Building the Business Case for your Operations Execution Initiative

Author:
David Karel
Published On:
Nov 16, 2020

In our previous posts in this series, we touched on the factors that are driving restaurant, convenience store, and grocery chain operators to prioritize initiatives that take their rigor around operations execution in every location to the next level, and then defined how technology is playing a role. Let’s turn to the specific outcomes that leading operators that are investing in these initiatives and enabling technologies are looking to achieve, and how your organization might approach building the internal business case to justify the investment.

Operators generally have one or more of the following aims in mind:   

  • Making employees across the organization more productive
  • Increasing the consistency and quality of work happening across locations
  • Improving the visibility you have into execution and performance across the operation 
  • Creating more consistent customer experiences and growing revenue

 

Let’s dig into how you might put some specific success metrics against these outcomes.

Increasing Productivity  

To scope the potential impact of an operations execution (OpsX) platform on your organization, explore productivity improvements in two key areas:

  • Individual roles on your team. From each vantage point in the organization, identify role-specific opportunities to use time more efficiently. I’ve included a graphic below with some examples by role. 
  • Key tasks and processes. How does the shift away from manual processes yield time savings that can be applied to higher value activities? For example, map out process efficiency gains in your audit management or incident response processes.
     
Productivity Gain
+ Click graphic to enlarge

 

Improved Quality of Execution

There are a range of quality-focused KPIs you can look to monitor and track improvements against when you deploy an OpsX platform:

  • Audit scores and brand standards.

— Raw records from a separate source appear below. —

Simulation summary

Within r2SCAN, VMn2Zn (P4/mmm) (remark: doubtful) is found to have a longitudinal wave velocity of the polycrystalline aggregate of 5.097 km s⁻¹, a transverse wave speed c_T in a polycrystalline solid of 3.211 km s⁻¹ and a Debye characteristic temperature from elastic data of 436.8 K.
VRuRhZn (F-43m) was studied in MACE-MPA-0 (machine-learned potential), where its longitudinal wave velocity of the polycrystalline aggregate equals 5.688 km s⁻¹, its transverse wave speed c_T in a polycrystalline solid equals 2.709 km s⁻¹ and its Debye characteristic temperature from elastic data equals 379.9 K.
Within PBEsol, Rb5CuBiSb (R3m) is found to have a longitudinal wave velocity of the polycrystalline aggregate of 2.201 km s⁻¹, a transverse wave speed c_T in a polycrystalline solid of 1.055 km s⁻¹ and a Debye characteristic temperature from elastic data of 103.5 K.
MnCu2Zn6 (C2/m) was studied in r2SCAN (remark: not the ground state), where its longitudinal wave velocity of the polycrystalline aggregate equals 4.392 km s⁻¹, its transverse wave speed c_T in a polycrystalline solid equals 2.054 km s⁻¹ and its Debye characteristic temperature from elastic data equals 290.1 K.
Mg2AlNb6C3 (Cm) was studied in PBEsol (remark: doubtful: it relaxed to a cell whose proportions differ from the given one's by over 8%), where its longitudinal wave velocity of the polycrystalline aggregate equals 6.728 km s⁻¹, its transverse wave speed c_T in a polycrystalline solid equals 3.984 km s⁻¹ and its Debye characteristic temperature from elastic data equals 530.7 K.
KRb2Tl3I6 (C2/m) was studied in PBEsol (remark: doubtful: it relaxed to a cell whose proportions differ from the given one's by over 8%), where its longitudinal wave velocity of the polycrystalline aggregate equals 2.121 km s⁻¹, its transverse wave speed c_T in a polycrystalline solid equals 1.103 km s⁻¹ and its Debye characteristic temperature from elastic data equals 104.2 K.
HfSc5Ru4Ni2 (I4/mmm) was studied in PBEsol, where its longitudinal wave velocity of the polycrystalline aggregate equals 5.508 km s⁻¹, its transverse wave speed c_T in a polycrystalline solid equals 2.952 km s⁻¹ and its Debye characteristic temperature from elastic data equals 391.5 K.
Within PBEsol, Rb2KNaCu2As2 (Pm) is found to have a longitudinal wave velocity of the polycrystalline aggregate of 2.882 km s⁻¹, a transverse wave speed c_T in a polycrystalline solid of 1.488 km s⁻¹ and a Debye characteristic temperature from elastic data of 164.2 K.
Mg2Cd2HgSeTe4 (C2) was studied in PBEsol, where its longitudinal wave velocity of the polycrystalline aggregate equals 3.296 km s⁻¹, its transverse wave speed c_T in a polycrystalline solid equals 1.572 km s⁻¹ and its Debye characteristic temperature from elastic data equals 164.9 K.
Within PBEsol, CsRb2Ag3BiSb (R3m) is found to have a longitudinal wave velocity of the polycrystalline aggregate of 2.325 km s⁻¹, a transverse wave speed c_T in a polycrystalline solid of 1.280 km s⁻¹ and a Debye characteristic temperature from elastic data of 131.3 K.
Within PBEsol, Nb3V3C4 (Amm2) is found to have a longitudinal wave velocity of the polycrystalline aggregate of 7.871 km s⁻¹, a transverse wave speed c_T in a polycrystalline solid of 4.343 km s⁻¹ and a Debye characteristic temperature from elastic data of 656.3 K.
ZrNbMo2Cr4C4 (I4mm) was studied in PBEsol, where its longitudinal wave velocity of the polycrystalline aggregate equals 7.908 km s⁻¹, its transverse wave speed c_T in a polycrystalline solid equals 4.484 km s⁻¹ and its Debye characteristic temperature from elastic data equals 662.0 K.
Within PBEsol, half-Heusler TiNiGe (F-43m) is found to have a longitudinal wave velocity of the polycrystalline aggregate of 6.443 km s⁻¹, a transverse wave speed c_T in a polycrystalline solid of 3.660 km s⁻¹ and a Debye characteristic temperature from elastic data of 495.9 K.
Within PET-OMat-S (machine-learned potential), BaCaZnIn (F-43m) is found to have a longitudinal wave velocity of the polycrystalline aggregate of 3.133 km s⁻¹, a transverse wave speed c_T in a polycrystalline solid of 1.716 km s⁻¹ and a Debye characteristic temperature from elastic data of 178.7 K.
Within PBEsol, CsRbNiCl5 (Imm2) is found to have a longitudinal wave velocity of the polycrystalline aggregate of 2.600 km s⁻¹, a transverse wave speed c_T in a polycrystalline solid of 1.423 km s⁻¹, a Debye characteristic temperature from elastic data of 152.2 K and a hole effective mass m_h* harmonically averaged over directions of 1.801 m₀.
InAl4As3Sb2 (Cm) was studied in PBEsol, where its longitudinal wave velocity of the polycrystalline aggregate equals 4.854 km s⁻¹, its transverse wave speed c_T in a polycrystalline solid equals 2.704 km s⁻¹ and its Debye characteristic temperature from elastic data equals 302.0 K.
CaLaInGa (F-43m) was studied in MACE-MPA-0 (machine-learned potential), where its longitudinal wave velocity of the polycrystalline aggregate equals 3.630 km s⁻¹, its transverse wave speed c_T in a polycrystalline solid equals 2.019 km s⁻¹ and its Debye characteristic temperature from elastic data equals 221.7 K.
Ca6Sn2O (Fm-3m) was studied in PBEsol, where its longitudinal wave velocity of the polycrystalline aggregate equals 5.134 km s⁻¹, its transverse wave speed c_T in a polycrystalline solid equals 3.253 km s⁻¹ and its Debye characteristic temperature from elastic data equals 361.1 K.
Within MACE-MPA-0 (machine-learned potential), Ba3Pd4Zn4 (I-43m) is found to have a longitudinal wave velocity of the polycrystalline aggregate of 3.213 km s⁻¹, a transverse wave speed c_T in a polycrystalline solid of 1.601 km s⁻¹ and a Debye characteristic temperature from elastic data of 184.6 K.
Within PBEsol, Zr8Pt2InGa5 (I4/mmm) is found to have a longitudinal wave velocity of the polycrystalline aggregate of 4.625 km s⁻¹, a transverse wave speed c_T in a polycrystalline solid of 2.403 km s⁻¹ and a Debye characteristic temperature from elastic data of 303.4 K.
Within PET-OMat-S+D3(BJ) (machine-learned potential), Al5GaN2P3As (Cm) is found to have a longitudinal wave velocity of the polycrystalline aggregate of 7.191 km s⁻¹, a transverse wave speed c_T in a polycrystalline solid of 4.006 km s⁻¹ and a Debye characteristic temperature from elastic data of 518.4 K.
Nb2Pt2Ag3Pd5 (Cm) was studied in PBEsol, where its longitudinal wave velocity of the polycrystalline aggregate equals 4.851 km s⁻¹, its transverse wave speed c_T in a polycrystalline solid equals 2.485 km s⁻¹ and its Debye characteristic temperature from elastic data equals 332.8 K.
Within PBEsol, Na6TeSeH2 (Fm-3m) is found to have a longitudinal wave velocity of the polycrystalline aggregate of 4.312 km s⁻¹, a transverse wave speed c_T in a polycrystalline solid of 2.649 km s⁻¹ and a Debye characteristic temperature from elastic data of 322.9 K.
Within GFN1-xTB (tight binding), zirconium disulfide (ZrS2) (Fd-3m) is found to have a longitudinal wave velocity of the polycrystalline aggregate of 3.565 km s⁻¹, a transverse wave speed c_T in a polycrystalline solid of 1.984 km s⁻¹ and a Debye characteristic temperature from elastic data of 226.0 K.
Within PBEsol, Mn6Co5Ni (Immm) is found to have a longitudinal wave velocity of the polycrystalline aggregate of 6.543 km s⁻¹, a transverse wave speed c_T in a polycrystalline solid of 3.631 km s⁻¹ and a Debye characteristic temperature from elastic data of 537.5 K.
Within r2SCAN, H4NCl (P-43m) is found to have a longitudinal wave velocity of the polycrystalline aggregate of 5.406 km s⁻¹, a transverse wave speed c_T in a polycrystalline solid of 3.040 km s⁻¹ and a Debye characteristic temperature from elastic data of 479.6 K. Experiment gives H4NCl (CsCl type, Pm-3m) a Debye temperature of 268 K (298 K, diffraction, X-ray Debye-Waller factors).
Cs2TaI6 (Fm-3m) was studied in PET-OMat-S (machine-learned potential), where its longitudinal wave velocity of the polycrystalline aggregate equals 1.448 km s⁻¹, its transverse wave speed c_T in a polycrystalline solid equals 0.678 km s⁻¹ and its Debye characteristic temperature from elastic data equals 63.14 K.
La2Al2PbGe3 (P3m1) was studied in PBEsol, where its longitudinal wave velocity of the polycrystalline aggregate equals 3.746 km s⁻¹, its transverse wave speed c_T in a polycrystalline solid equals 1.761 km s⁻¹ and its Debye characteristic temperature from elastic data equals 203.7 K.
NaLiMnBr2Cl2 (Pm) was studied in PBEsol, where its longitudinal wave velocity of the polycrystalline aggregate equals 3.356 km s⁻¹, its transverse wave speed c_T in a polycrystalline solid equals 1.931 km s⁻¹ and its Debye characteristic temperature from elastic data equals 223.2 K.
Y2Ni8InSnAl4 (C2/m) was studied in PBEsol, where its longitudinal wave velocity of the polycrystalline aggregate equals 4.884 km s⁻¹, its transverse wave speed c_T in a polycrystalline solid equals 2.586 km s⁻¹ and its Debye characteristic temperature from elastic data equals 347.2 K.
Within PET-MAD-S 1.6+D3(BJ) (machine-learned potential), Al3In3Ga2P2As6 (Cm) is found to have a longitudinal wave velocity of the polycrystalline aggregate of 4.924 km s⁻¹, a transverse wave speed c_T in a polycrystalline solid of 2.743 km s⁻¹ and a Debye characteristic temperature from elastic data of 315.9 K.
Within HSE06, Ca6CuPd2Au3 (Cmmm) is found to have a longitudinal wave velocity of the polycrystalline aggregate of 3.455 km s⁻¹, a transverse wave speed c_T in a polycrystalline solid of 1.856 km s⁻¹ and a Debye characteristic temperature from elastic data of 215.5 K.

Calculated properties

Calculations on HgBeS2 in P3m1 with DFT-LDA (remark: doubtful) yield a bulk modulus of 82 GPa. Calculations on HfCr₃N₄ in #221 with GGA-PBEsol (remark: not the ground state) yield a bulk modulus of 259 GPa. Calculations on cubic strontium titanium oxide in #221 (at a pressure of 4.5 GPa) with r2SCAN meta-GGA yield a bulk modulus of 209 GPa. In the lab, SrTiO3 (Pm-3m) at ambient pressure shows a bulk modulus of 176 GPa. Calculations on Fe₉MnPtPd in #6 with PET-OMat-S (machine-learned potential) yield a bulk modulus of 150 GPa.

Internal and third-party audits help operations leaders understand where a store stacks up in terms of brand standards and quality. Consider what even a 5% or 10% increase in average audit scores would mean for your operation.
  • Health inspection scores. A health inspection violation can negatively impact business and brand reputation. How would scores improve if you gave store managers the tools to ensure proper compliance with all health and safety codes prior to inspection?
  • Foodborne illness outbreak costs and brand image. More consistent compliance against food safety procedures should greatly alleviate the risk of such an incident occurring. If you can prevent one incident per store each year, what kind of cost savings (or mitigated risk of lost revenue) could this generate?
  • Online reputation scores. Negative reviews due to quality or customer service complaints can send sales plummeting. By improving your operations execution to ensure higher, more consistent quality at your stores or restaurants, you should see the average star rating go up. In turn, that will likely result in an increase in sales.
  • Customer satisfaction survey scores. Have you begun using survey tools to measure customer experiences? If so, you’ll have a good benchmark to measure whether changes in your ops execution has improved the customer experience at your stores.

 

Gaining Visibility

Building a best-in-class operations execution strategy can provide far greater visibility into all of your metrics across stores, relating to both the efficiency and qualitative benchmarks that we’ve just reviewed. But how do we weigh the value of this enhanced visibility itself? 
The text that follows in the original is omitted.